Drunken truck drivers cause the death
of two little girls, among them Nham´s little sister. The death
invades with sudden violence into the world of this sensitive boy.
From now on the film will be a long and eternal sad farewell. In a
vision, Quyen who is waiting at the railway station for her
departure, sees a boat where the two dead girls are waving to her.
She says goodbye to Nham. A long time he looks after the departing
train. Home is for him something concrete a sensual sensation. For
Queyen the exile Vietnamese with the sad smile it is nothing more
than a lost dream.
Nham gets his draft into military
service. Sitting on a truck he writes following sentences on a paper:
My name is Nham. I am missing my village. But I will return none day.
He throws the paper into the lands ape. In another shot we see the
heavy wheels of the truck on a plastered street which separates him
and his beloved earth. The paper he wrote, is floating through the
air. Nham´s declaration of love to his native village is lost. We
see Ngu on a rice field. With the clothes and her dress protected
against sun and the sharp edges of the plants she is bent over doing
the hard work on which the life of the whole village depends on.
Suddenly the image freezes.
Thuong Nho Dong Que is a remarkable film.
Except some very few artificial moments and a few shots I almost have
forgotten its form. There is so much tenderness and attention to
details that every approach of analysis must fail What I have seen
and what I almost believed to have touched seems to me like a
personal memory for which I have to find a form for myself.

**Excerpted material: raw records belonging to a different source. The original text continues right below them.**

0.1667, 0.3569], ["H", 0.8333, 0.5, 0.3569], ["H", 0.0, 0.8333, 0.3569], ["H", 1.0, 0.3333, 0.3569], ["Ga", 0.0024, 0.502, 0.9989], ["Ga", 0.1676, 0.8317, 0.9997], ["Ga", 0.0014, 0.9988, 0.999], ["Ga", 0.1673, 0.3336, 0.0017], ["Ga", 0.3321, 0.6645, 0.0026], ["Ga", 0.3379, 0.1651, 0.9964], ["Ga", 0.5009, 0.5035, 0.9995], ["Ga", 0.6619, 0.8309, 0.9997], ["Ga", 0.5023, 0.0001, 0.9997], ["Ga", 0.668, 0.3326, 0.0016], ["Ga", 0.8297, 0.669, 0.0028], ["Ga", 0.8369, 0.1676, 0.0042], ["N", 0.1646, 0.6665, 0.0151], ["N", 0.3359, 0.0012, 0.013], ["N", 0.1707, 0.1637, 0.0132], ["N", 0.3334, 0.4979, 0.0157], ["N", 0.4994, 0.8353, 0.0149], ["N", 0.5001, 0.3323, 0.0128], ["N", 0.6629, 0.6673, 0.0159], ["N", 0.8347, 0.9978, 0.014], ["N", 0.668, 0.1669, 0.0156], ["N", 0.8338, 0.5003, 0.0142], ["N", 0.0021, 0.8347, 0.0143], ["N", 0.0017, 0.3369, 0.0152], ["Ga", 0.166, 0.6667, 0.058], ["Ga", 0.3338, 0.0007, 0.057], ["Ga", 0.1677, 0.1657, 0.0571], ["Ga", 0.3337, 0.4997, 0.0583], ["Ga", 0.5003, 0.8341, 0.058], ["Ga", 0.499, 0.3329, 0.0571], ["Ga", 0.6653, 0.6665, 0.0584], ["Ga", 0.8336, 0.9985, 0.0578], ["Ga", 0.666, 0.1664, 0.0586], ["Ga", 0.8339, 0.5, 0.0578], ["Ga", 0.001, 0.8341, 0.0577], ["Ga", 0.001, 0.3351, 0.0583], ["N", 0.0, 0.5, 0.0722], ["N", 0.1667, 0.8333, 0.0722], ["N", 0.0, 0.0, 0.0722], ["N", 0.1667, 0.3333, 0.0722], ["N", 0.3333, 0.6667, 0.0722], ["N", 0.3333, 0.1667, 0.0722], ["N", 0.5, 0.5, 0.0722], ["N", 0.6667, 0.8333, 0.0722], ["N", 0.5, 0.0, 0.0722], ["N", 0.6667, 0.3333, 0.0722], ["N", 0.8333, 0.6667, 0.0722], ["N", 0.8333, 0.1667, 0.0722], ["Ga", 0.0, 0.5, 0.1158], ["Ga", 0.1667, 0.8333, 0.1158], ["Ga", 0.0, 0.0, 0.1158], ["Ga", 0.1667, 0.3333, 0.1158], ["Ga", 0.3333, 0.6667, 0.1158], ["Ga", 0.3333, 0.1667, 0.1158], ["Ga", 0.5, 0.5, 0.1158], ["Ga", 0.6667, 0.8333, 0.1158], ["Ga", 0.5, 0.0, 0.1158], ["Ga", 0.6667, 0.3333, 0.1158], ["Ga", 0.8333, 0.6667, 0.1158], ["Ga", 0.8333, 0.1667, 0.1158], ["N", 0.1667, 0.6667, 0.1301], ["N", 0.3333, 1.0, 0.1301], ["N", 0.1667, 0.1667, 0.1301], ["N", 0.3333, 0.5, 0.1301], ["N", 0.5, 0.8333, 0.1301], ["N", 0.5, 0.3333, 0.1301], ["N", 0.6667, 0.6667, 0.1301], ["N", 0.8333, 1.0, 0.1301], ["N", 0.6667, 0.1667, 0.1301], ["N", 0.8333, 0.5, 0.1301], ["N", 0.0, 0.8333, 0.1301], ["N", 1.0, 0.3333, 0.1301], ["Ga", 0.1667, 0.6667, 0.1737], ["Ga", 0.3333, 1.0, 0.1737], ["Ga", 0.1667, 0.1667, 0.1737], ["Ga", 0.3333, 0.5, 0.1737], ["Ga", 0.5, 0.8333, 0.1737], ["Ga", 0.5, 0.3333, 0.1737], ["Ga", 0.6667, 0.6667, 0.1737], ["Ga", 0.8333, 1.0, 0.1737], ["Ga", 0.6667, 0.1667, 0.1737], ["Ga", 0.8333, 0.5, 0.1737], ["Ga", 0.0, 0.8333, 0.1737], ["Ga", 1.0, 0.3333, 0.1737], ["N", 0.0, 0.5, 0.1879], ["N", 0.1667, 0.8333, 0.1879], ["N", 0.0, 0.0, 0.1879], ["N", 0.1667, 0.3333, 0.1879], ["N", 0.3333, 0.6667, 0.1879], ["N", 0.3333, 0.1667, 0.1879], ["N", 0.5, 0.5, 0.1879], ["N", 0.6667, 0.8333, 0.1879], ["N", 0.5, 0.0, 0.1879], ["N", 0.6667, 0.3333, 0.1879], ["N", 0.8333, 0.6667, 0.1879], ["N", 0.8333, 0.1667, 0.1879], ["Ga", 0.0, 0.5, 0.2316], ["Ga", 0.1667, 0.8333, 0.2316], ["Ga", 0.0, 0.0, 0.2316], ["Ga", 0.1667, 0.3333, 0.2316], ["Ga", 0.3333, 0.6667, 0.2316], ["Ga", 0.3333, 0.1667, 0.2316], ["Ga", 0.5, 0.5, 0.2316], ["Ga", 0.6667, 0.8333, 0.2316], ["Ga", 0.5, 0.0, 0.2316], ["Ga", 0.6667, 0.3333, 0.2316], ["Ga", 0.8333, 0.6667, 0.2316], ["Ga", 0.8333, 0.1667, 0.2316], ["N", 0.1667, 0.6667, 0.2458], ["N", 0.3333, 1.0, 0.2458], ["N", 0.1667, 0.1667, 0.2458], ["N", 0.3333, 0.5, 0.2458], ["N", 0.5, 0.8333, 0.2458], ["N", 0.5, 0.3333, 0.2458], ["N", 0.6667, 0.6667, 0.2458], ["N", 0.8333, 1.0, 0.2458], ["N", 0.6667, 0.1667, 0.2458], ["N", 0.8333, 0.5, 0.2458], ["N", 0.0, 0.8333, 0.2458], ["N", 1.0, 0.3333, 0.2458], ["H", 0.3333, 1.0, 0.2686], ["H", 0.1667, 0.1667, 0.2686], ["H", 0.3333, 0.5, 0.2686], ["H", 0.5, 0.8333, 0.2686], ["H", 0.6667, 0.6667, 0.2686], ["H", 0.6667, 0.1667, 0.2686], ["H", 0.8333, 0.5, 0.2686], ["H", 0.0, 0.8333, 0.2686], ["H", 1.0, 0.3333, 0.2686], ["Lu", 0.9987, 0.6798, 0.6904], ["Si", 0.4722, 0.3504, 0.7512], ["Si", 0.3935, 0.1055, 0.8444], ["O", 0.3939, 0.5287, 0.8443], ["Lu", 0.1944, 0.6805, 0.9331], ["O", 0.8048, 0.3348, 0.8408], ["Si", 0.6691, 0.0398, 0.6789], ["Lu", 0.5257, 0.2392, 0.9123], ["Lu", 0.1346, 0.7832, 0.8057], ["O", 0.0167, 0.0771, 0.7692], ["O", 0.1904, 0.8403, 0.8945], ["O", 0.6092, 0.0121, 0.712], ["O", 0.6398, 0.3458, 0.6676], ["O", 0.2989, 0.9463, 0.8323], ["O", 0.2874, 0.4732, 0.9065], ["O", 0.5482, 0.2551, 0.744], ["Si", 0.6821, 0.5048, 0.6801], ["O", 0.7561, 0.7335, 0.8393], ["O", 0.8226, 0.9984, 0.9061], ["O", 0.7069, 0.1872, 0.9134], ["O", 0.1578, 0.1595, 0.9085], ["O", 0.1481, 0.381, 0.725], ["O", 0.3827, 0.6552, 0.7227], ["O", 0.7997, 0.8374, 0.7194], ["Si", 0.3745, 0.6431, 0.8238], ["O", 0.5043, 0.7993, 0.8348], ["Lu", 0.9396, 0.2762, 0.8159], ["O", 0.8199, 0.2726, 0.7303], ["Lu", 0.7982, 0.8191, 0.932], ["O", 0.736, 0.7877, 0.7818], ["O", 0.4456, 0.0848, 0.8774], ["O", 0.7062, 0.9132, 0.6702], ["O", 0.8057, 0.6685, 0.9629], ["Lu", 0.94, 0.867, 0.7591], ["Lu", 0.7184, 0.5933, 0.7975], ["O", 0.9802, 0.2352, 0.8829], ["Lu", 0.9924, 0.1704, 0.9324], ["O", 0.7968, 0.0638, 0.8454], ["Lu", 0.8553, 0.4669, 0.7489], ["O", 0.3079, 0.1864, 0.8431], ["O", 0.9997, 0.5188, 0.9577], ["Lu", 0.5568, 0.7211, 0.7525], ["O", 0.9204, 0.6635, 0.7796], ["Lu", 0.9815, 0.3525, 0.6914], ["O", 0.1968, 0.8062, 0.6677], ["O", 0.6382, 0.6792, 0.9042], ["O", 0.0407, 0.5564, 0.7213], ["Lu", 0.452, 0.1811, 0.6979], ["O", 0.6448, 0.8194, 0.9595], ["O", 0.5433, 0.0409, 0.9593], ["Lu", 0.5768, 0.541, 0.8694], ["Lu", 0.1623, 0.9838, 0.9295], ["Lu", 0.1834, 0.1391, 0.8004], ["O", 0.6417, 0.4472, 0.8353], ["Lu", 0.8368, 0.536, 0.9373], ["O", 0.1753, 0.8357, 0.9586], ["Lu", 0.9709, 0.2133, 0.7483], ["O", 0.1947, 0.9655, 0.7738], ["O", 0.5429, 0.5173, 0.6693], ["O", 0.3542, 0.28, 0.776], ["O", 0.9429, 0.7566, 0.9116], ["O", 0.3178, 0.1598, 0.6655], ["Lu", 0.6897, 0.9245, 0.8074], ["O", 0.2211, 0.7615, 0.7628], ["Lu", 0.3295, 0.4667, 0.6939], ["Lu", 0.3728, 0.8156, 0.6932], ["O", 0.4849, 0.5013, 0.9593], ["Lu", 0.8556, 0.3526, 0.8853], ["O", 0.8297, 0.1728, 0.9622], ["Si", 0.6737, 0.3302, 0.8223], ["O", 0.5647, 0.9025, 0.7699], ["O", 0.3509, 0.9738, 0.7233], ["O", 0.3823, 0.7684, 0.9063], ["Si", 0.2166, 0.8899, 0.7451], ["O", 0.4119, 0.3448, 0.7172], ["O", 0.5366, 0.1753, 0.8236], ["O", 0.3454, 0.1611, 0.9527], ["O", 0.0729, 0.8361, 0.726], ["O", 0.1452, 0.3094, 0.9617], ["O", 0.9624, 0.9719, 0.8645], ["O", 0.1123, 0.2585, 0.827], ["O", 0.8132, 0.6351, 0.6626], ["Si", 0.9216, 0.8399, 0.8425], ["O", 0.3665, 0.6586, 0.665], ["Si", 0.885, 0.0629, 0.8736], ["O", 0.2398, 0.6659, 0.8324], ["Lu", 0.4701, 0.6677, 0.9305], ["O", 0.9124, 0.1033, 0.705], ["O", 0.1524, 0.3541, 0.6654], ["Lu", 0.2345, 0.3184, 0.8684], ["O", 0.9805, 0.5042, 0.6635], ["O", 0.3808, 0.617, 0.788], ["O", 0.9963, 0.9933, 0.9564], ["O", 0.7976, 0.133, 0.7851], ["O", 0.5172, 0.0006, 0.663], ["Lu", 0.3772, 0.8491, 0.866], ["Lu", 0.3197, 0.3439, 0.9353], ["O", 0.4386, 0.35, 0.8932], ["Si", 0.6912, 0.1688, 0.9491], ["O", 0.5751, 0.5165, 0.7605], ["Lu", 0.6323, 0.1139, 0.7547], ["O", 0.7253, 0.3774, 0.7888], ["O", 0.7939, 0.1826, 0.6642], ["O", 0.7583, 0.5248, 0.712], ["O", 0.0178, 0.4091, 0.778], ["O", 0.0083, 0.571, 0.8962], ["O", 0.715, 0.4247, 0.8986], ["O", 0.9896, 0.7386, 0.8531], ["Lu", 0.2009, 0.5584, 0.7546], ["O", 0.32, 0.6545, 0.9628], ["Si", 0.8554, 0.9476, 0.6921], ["Si", 0.0305, 0.7249, 0.8872], ["O", 0.6864, 0.3158, 0.9588], ["O", 0.0102, 0.9019, 0.8125], ["O", 0.9542, 0.9369, 0.6669]]}, "definitions": "The barrier for holes is the channel's valence edge less the insulator's, and that for electrons is the insulator's conduction edge less the channel's. By our own rule, the glass's valence edge passes over one filled level for every 20 anions, which in oxides usually puts it 0.2 to 0.7 eV under the highest, and with nitrogen can put it further. Its conduction edge passes over up to as many empty levels that are spread over fewer than ten atoms.", "run_times": ["r²SCAN and HSE06 on the channel's crystal (4 atoms): 11 s on 16 vCPUs (Intel Xeon).", "melt, quench and vibrations of the glass with PET-MAD, 6 runs (106 atoms): 915 to 2,769 s each on 4 vCPUs (AMD EPYC, Intel Xeon).", "r²SCAN relaxation of the glass in the DFT code, 6 runs (106 atoms): 252 to 762 s each on 16 vCPUs (AMD EPYC, Intel Xeon).", "levels of the glass in the DFT code, once with HSE06 and twice with dielectric-dependent PBE0, 6 runs (106 atoms): 599 to 794 s each on 16 vCPUs (Intel Xeon).", "melt and quench of the insulator on the channel with PET-MAD, 10 runs (283 atoms): 1,210 to 1,611 s each on 16 vCPUs (AMD EPYC).", "r²SCAN relaxation of the stack in the DFT code, 10 runs (373 atoms): 487 to 1,482 s each on 16 vCPUs (AMD EPYC, Intel Xeon)."]}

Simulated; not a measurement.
{"material": "amorphous Y₅₆Si₄₄ oxynitride with 5% N", "family": "amorphous high-κ oxides", "design": {"base": "Y", "second": "Si", "second_percent": 44, "third": null, "third_percent": 0, "fourth": null, "fourth_percent": 0, "nitrogen": 5}, "nominal_atomic_percent": {"N": 3.13, "O": 59.53, "Si": 16.43, "Y": 20.91}, "method": "One cell of this glass, which learned potentials quenched from the melt and DFT then relaxed. One cell's values scatter about the glass's. Springs kept the hot anions from pairing. So fast a quench leaves more disorder than a real glass has, and the composition may really crystallise or unmix. VASP then calculated the cells in r²SCAN+rVV10 at one k-point, without spin. A cell counts as relaxed if no force is over 0.15 eV/Å. A learned potential proposes how the ions follow a strain or a field, and directions in which it slides are pinned. That can leave one cell's modulus a fifth too high. The moduli are Voigt's averages, an upper bound. Neighbours are counted within 1.32 times the cation's usual distance to its three nearest anions, and their means are over the cations. The mean bond length averages each kind of bond's median. The formation energy is from the elements' crystals and molecules, whose runs had their own cutoff and k-meshes, with no correction. The electrons' responses are plain r²SCAN's. The spectrum is of independent electrons on a finer mesh, with the empty bands raised by HSE06's shift. Tauc's line is fitted where α is 30,000 to 200,000 per cm, and no gap is given where it ends well below the cells' lowest transitions. The index is at 633 nm, from ε∞ in a finite field, with that spectrum's dispersion.", "check_against_measurements": {"summary": "Against measurements on dense films and bulk glasses of oxides and oxynitrides, this method's mean error, and its root-mean-square error in a change, were: density 1% low and 5% (45 cases); Young's modulus 18% low and 21% (29 cases); index 1% high and 3% (34 cases); dielectric constant κ 3% low and 37% (76 cases); Tauc gap 13% low and 23% (31 cases, and 1 with no value). Over amorphous materials of all sorts, they were 1% high and 2% for 50 bond lengths, and 1% high and 13% for 53 coordination numbers. No formation energy or thermal conductivity was compared.", "properties": {"density": {"bar": "met", "least_change_taken_as_resolved": "12%"}, "Young's modulus": {"bar": "missed, with an error in a change of 21% (23% among films), against a bar of 11% and 64% for predicting no change", "least_change_taken_as_resolved": "26%"}, "refractive index": {"bar": "missed, with an error in a change of 4.1% among films, against a bar of 3.5% and 19% for predicting no change", "least_change_taken_as_resolved": "7%"}, "dielectric constant κ": {"bar": "missed, with an error in a change of 37% (45% among films), against a bar of 15% and 90% for predicting no change", "least_change_taken_as_resolved": "57%"}, "Tauc gap": {"bar": "missed, with an error in a change of 23%, against a bar of 9% and 39% for predicting no change", "least_change_taken_as_resolved": "26%"}, "mean bond length": {"bar": "missed, with an error in a change of 2.7% among films, against a bar of 2% and 22% for predicting no change", "least_change_taken_as_resolved": "4%"}, "mean coordination number": {"bar": "missed, with an error in a change of 13% (15% among films), against a bar of 10% and 69% for predicting no change", "least_change_taken_as_resolved": "17%"}}}, "atoms_in_the_cell": {"N": 3, "O": 59, "Si": 16, "Y": 21}, "density_g_per_cm3": 4.171, "youngs_modulus_gpa": 101.3, "mean_coordination": 5.378, "mean_bond_length_angstrom": 2.096, "formation_energy_ev_per_atom": -3.375, "bulk_modulus_gpa": 89.631, "shear_modulus_gpa": 38.616, "failures": [], "structure_from_the_learned_potential": {"cubic_cell_side_angstrom": 10.953, "positions_angstrom": {"N": [[10.701, 7.957, 1.179], [6.359, 3.134, 3.891], [8.662, 6.719, 10.78]], "O": [[7.383, 1.931, 0.422], [3.166, 6.457, 4.264], [0.797, 4.019, 7.991], [5.872, 4.47, 6.515], [4.781, 1.503, 7.896], [7.312, 5.741, 8.854], [3.489, 6.41, 9.577], [5.871, 7.077, 10.615], [2.895, 4.067, 3.12], [3.12, 2.314, 5.581], [4.344, 8.678, 5.108], [9.18, 7.474, 7.474], [1.272, 4.719, 5.488], [8.265, 5.242, 3.85], [6.824, 10.441, 3.513], [9.957, 10.875, 4.285], [5.037, 7.434, 7.421], [3.194, 4.662, 7.213], [0.692, 2.146, 4.357], [6.808, 10.231, 1.009], [6.788, 0.465, 9.022], [4.153, 10.52, 10.21], [2.313, 8.879, 3.251], [9.343, 5.009, 6.203], [1.359, 4.415, 0.585], [5.008, 8.845, 2.289], [0.209, 2.312, 1.313], [1.416, 0.124, 0.969], [4.579, 1.43, 1.435], [6.914, 4.9, 1.62], [9.666, 9.072, 9.682], [8.65, 10.118, 7.446], [1.856, 8.216, 5.651], [0.327, 9.427, 7.165], [9.161, 2.485, 4.681], [2.678, 8.724, 0.119], [6.873, 8.453, 5.72], [9.849, 4.447, 1.896], [0.081, 6.829, 9.668], [10.452, 1.05, 6.49], [1.136, 6.593, 7.408], [1.422, 0.817, 7.988], [2.827, 2.012, 10.089], [9.544, 7.932, 4.066], [2.486, 8.862, 8.258], [1.707, 0.07, 5.459], [9.758, 10.87, 1.538], [10.45, 0.828, 10.191], [5.374, 9.988, 7.213], [2.716, 1.004, 3.175], [0.801, 5.873, 3.09], [8.583, 3.241, 8.22], [7.299, 7.894, 2.352], [9.986, 3.807, 10.303], [5.686, 5.689, 3.733], [5.56, 3.699, 9.813], [6.934, 1.039, 6.347], [7.319, 8.474, 9.061], [3.183, 6.237, 1.747]], "Si": [[8.762, 8.798, 8.285], [5.384, 8.579, 6.357], [2.377, 5.624, 3.027], [1.615, 5.068, 6.983], [0.76, 10.935, 6.765], [6.023, 0.502, 7.588], [10.81, 3.87, 0.757], [7.304, 7.029, 9.876], [6.572, 9.328, 2.329], [10.886, 0.774, 0.819], [6.839, 4.609, 3.26], [2.208, 1.42, 4.617], [10.058, 7.71, 10.627], [2.963, 8.079, 4.506], [10.284, 1.381, 4.846], [1.482, 8.192, 7.202]], "Y": [[4.376, 4.225, 4.961], [7.593, 3.262, 6.172], [10.509, 4.389, 4.261], [5.326, 6.679, 1.796], [8.252, 10.905, 10.59], [7.573, 3.969, 10.563], [2.066, 10.569, 9.815], [6.501, 1.473, 2.42], [8.045, 10.305, 5.359], [0.007, 9.202, 2.95], [4.378, 8.42, 9.429], [3.412, 10.16, 1.703], [5.056, 5.342, 8.414], [2.93, 2.512, 7.927], [2.618, 2.569, 1.403], [8.323, 6.824, 5.448], [1.899, 6.669, 0.002], [5.168, 1.543, 10.24], [10.424, 2.325, 8.591], [9.095, 6.591, 2.11], [9.712, 5.48, 8.363]]}}, "structure_relaxed_by_dft": {"cubic_cell_side_angstrom": 10.955, "positions_angstrom": {"N": [[10.707, 7.988, 1.184], [6.349, 3.137, 3.899], [8.667, 6.747, 10.79]], "O": [[7.385, 1.921, 0.407], [3.164, 6.46, 4.266], [0.781, 4.022, 7.985], [5.877, 4.478, 6.524], [4.777, 1.511, 7.9], [7.32, 5.741, 8.867], [3.489, 6.404, 9.578], [5.869, 7.084, 10.612], [2.892, 4.065, 3.122], [3.118, 2.314, 5.584], [4.34, 8.683, 5.123], [9.18, 7.474, 7.469], [1.271, 4.722, 5.482], [8.265, 5.238, 3.854], [6.825, 10.445, 3.515], [9.957, 10.862, 4.291], [5.044, 7.44, 7.435], [3.19, 4.666, 7.224], [0.696, 2.139, 4.34], [6.824, 10.218, 1.002], [6.784, 0.468, 9.022], [4.141, 10.526, 10.224], [2.328, 8.881, 3.245], [9.34, 4.999, 6.209], [1.364, 4.42, 0.589], [5.011, 8.844, 2.281], [0.217, 2.314, 1.312], [1.405, 0.111, 0.976], [4.596, 1.423, 1.441], [6.915, 4.893, 1.621], [9.69, 9.077, 9.671], [8.66, 10.137, 7.448], [1.84, 8.211, 5.642], [0.317, 9.429, 7.16], [9.158, 2.481, 4.665], [2.683, 8.721, 0.108], [6.878, 8.457, 5.723], [9.85, 4.448, 1.894], [0.087, 6.827, 9.681], [10.464, 1.063, 6.478], [1.13, 6.594, 7.408], [1.421, 0.813, 7.994], [2.823, 2.008, 10.1], [9.56, 7.908, 4.076], [2.483, 8.867, 8.252], [1.713, 0.063, 5.456], [9.738, 10.892, 1.554], [10.457, 0.83, 10.196], [5.374, 9.998, 7.213], [2.724, 1.0, 3.167], [0.796, 5.883, 3.083], [8.569, 3.241, 8.231], [7.306, 7.893, 2.378], [9.993, 3.81, 10.301], [5.69, 5.7, 3.737], [5.553, 3.701, 9.836], [6.934, 1.046, 6.346], [7.334, 8.485, 9.063], [3.192, 6.233, 1.748]], "Si": [[8.777, 8.807, 8.278], [5.388, 8.585, 6.365], [2.374, 5.625, 3.028], [1.611, 5.069, 6.982], [0.762, 10.938, 6.762], [6.018, 0.512, 7.587], [10.816, 3.869, 0.757], [7.31, 7.04, 9.883], [6.576, 9.327, 2.333], [10.881, 0.773, 0.829], [6.836, 4.606, 3.264], [2.212, 1.416, 4.611], [10.068, 7.722, 10.635], [2.964, 8.083, 4.507], [10.285, 1.378, 4.831], [1.474, 8.195, 7.198]], "Y": [[4.379, 4.226, 4.962], [7.599, 3.275, 6.174], [10.508, 4.398, 4.259], [5.33, 6.676, 1.794], [8.256, 10.896, 10.578], [7.579, 3.958, 10.557], [2.048, 10.559, 9.823], [6.532, 1.481, 2.417], [8.037, 10.321, 5.367], [0.022, 9.193, 2.981], [4.371, 8.427, 9.445], [3.422, 10.174, 1.693], [5.064, 5.348, 8.427], [2.926, 2.518, 7.94], [2.629, 2.571, 1.402], [8.318, 6.817, 5.447], [1.905, 6.661, 0.004], [5.167, 1.539, 10.248], [10.411, 2.322, 8.587], [9.105, 6.597, 2.114], [9.718, 5.481, 8.368]]}}, "run_times": ["melt and quench on the learned potential PET-MAD-S 1.6 (with VASP's single points, to correct its pressure), 6 runs (99 to 102 atoms): 3,904 to 12,488 s each on 4 vCPUs (AMD EPYC, Intel Xeon).", "r²SCAN+rVV10 relaxation in VASP, 6 runs (99 to 102 atoms): 410 to 747 s each on 16 vCPUs (AMD EPYC).", "r²SCAN response to a field in VASP, 4 runs (99 to 102 atoms): 1,742 to 2,207 s each on 16 vCPUs (AMD EPYC).", "r²SCAN+rVV10 force constants in VASP, 4 runs (99 to 102 atoms): 668 to 1,056 s each on 16 vCPUs (AMD EPYC).", "r²SCAN+rVV10 elastic constants in VASP, 6 runs (99 to 102 atoms): 824 to 1,158 s each on 16 vCPUs (AMD EPYC, Intel Xeon).", "HSE06 levels in VASP, 4 runs (99 to 102 atoms): 247 to 306 s each on 16 vCPUs (AMD EPYC).", "r²SCAN optical spectrum in VASP, 4 runs (99 to 102 atoms): 865 to 1,136 s each on 16 vCPUs (AMD EPYC)."]}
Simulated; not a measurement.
{"material": "Fm-3m LaH₂(111) on I4/mmm TiAl₃(101)", "family": "joints between two conductors", "design": {"substrate": "TiAl3", "film": "LaH2", "fit": 1}, "method": "One abrupt interface between two stoichiometric slabs in vacuum, at 0 K, with the film strained to the substrate. Indices are on the axes of each space group's standard setting. Each crystal was relaxed beforehand in r²SCAN+rVV10 in VASP. The learned potential PET-MAD ranked its faces and endings, and with D3 chose the arrangement, and but for magnetic metals and some other magnets set the film's thinning and inner displacements and each slab's far face, which DFT holds as they are. r²SCAN+rVV10 in our DFT code (PAW, 480 eV, dipole correction) relaxed up to 6 Å on each side of the interface, and the same atoms of each slab alone, for up to three pairs of endings. The values are those of the pair with the highest work of separation less the cost of its two cuts, which is the potential's less what the bare slabs gain in DFT.", "check_against_measurements": {"summary": "The works were compared with published values for 30 pairs. The 6 pairs of solid elements, whose values rest on estimated surface energies, were 0.27 J/m² off (root mean square), but the 24 of a metal on a carbide, nitride or boride, mostly measured as liquid drops and then raised by 28% (the median by which the solid metals' calculated surface energies exceed their liquids' measured surface tensions), were 1.3 J/m² too high on average, and their differences hardly beat predicting none (1.15 against 1.26 J/m²). The work functions of 41 faces, nearly all of elements, were 0.31 eV off, and 0.11 eV too low on average. Works between other compounds, and the distance, are unchecked. About a fifth of the library was added after this comparison: most of its magnets, ordered alloys and semimetals, every crystal of over 24 atoms, and those with Pr, Nd or a noble gas.", "properties": {"work of separation": {"bar": "missed, with an error in a change of 1.18 J/m², against a bar of 0.45 and 1.44 for predicting no change", "least_change_taken_as_resolved": "1.45 J/m²"}, "contact potential": {"bar": "missed, with an error in a change of 0.41 eV, against a bar of 0.30 and 0.82 for predicting no change", "least_change_taken_as_resolved": "0.45 eV"}}}, "warnings": ["Nothing tests how far the two crystals would react in time, or whether this interface could be grown. Other faces, endings or oxygen contents can give very different values."], "caution": "Some of these results are doubtful; see the notes after them.", "substrate": {"formula": "TiAl3", "space_group": "I4/mmm", "lattice_lengths_A": [3.816, 3.816, 8.548], "face": "(101)", "cells_in_the_ending": 1, "outer_planes_before_relaxing": "Al, Ti at 0.9 Å, Al at 1.7 Å, Al at 2.6 Å", "on_the_relaxed_bare_face": "each element's outermost atom lies at a depth of 0.0 Å for Al and 0.8 Å for Ti", "bare_work_function_eV": 4.46}, "film": {"formula": "LaH2", "space_group": "Fm-3m", "lattice_lengths_A": [5.651, 5.651, 5.651], "face": "(111)", "cells_in_the_ending": 1, "outer_planes_before_relaxing": "H, La at 0.8 Å, H at 1.6 Å", "on_the_relaxed_bare_face": "each element's outermost atom lies at a depth of 0.0 Å for H and 0.9 Å for La", "note": "The lattice lengths are the unstrained crystal's, and the bare levels the strained film's.", "bare_work_function_eV": 2.59}, "fit": "9 cells of LaH₂(111) on 7 of TiAl₃(101), with [1-32] along [15-1], in 125.0 Å² and 220 atoms;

The miracle of this film is that it
evokes the longing to rediscover this world with all senses of my
body.
And yes, this text is written before
this film became an obsession for me. I saw it just a few time when I
wrote this text. Even though I saw it 32 times, I am not yet finished
with this film and I never will. It came back when I saw The
Tree of Life by Terrence Malick. The film came back when I
saw Robert Mulligan´s wonderful The
Man in the Moon – and this film is a very close relative
of Jean Renoir´s masterpiece The
River.
It is one of these films which
became a part of life and there is nothing I can do about.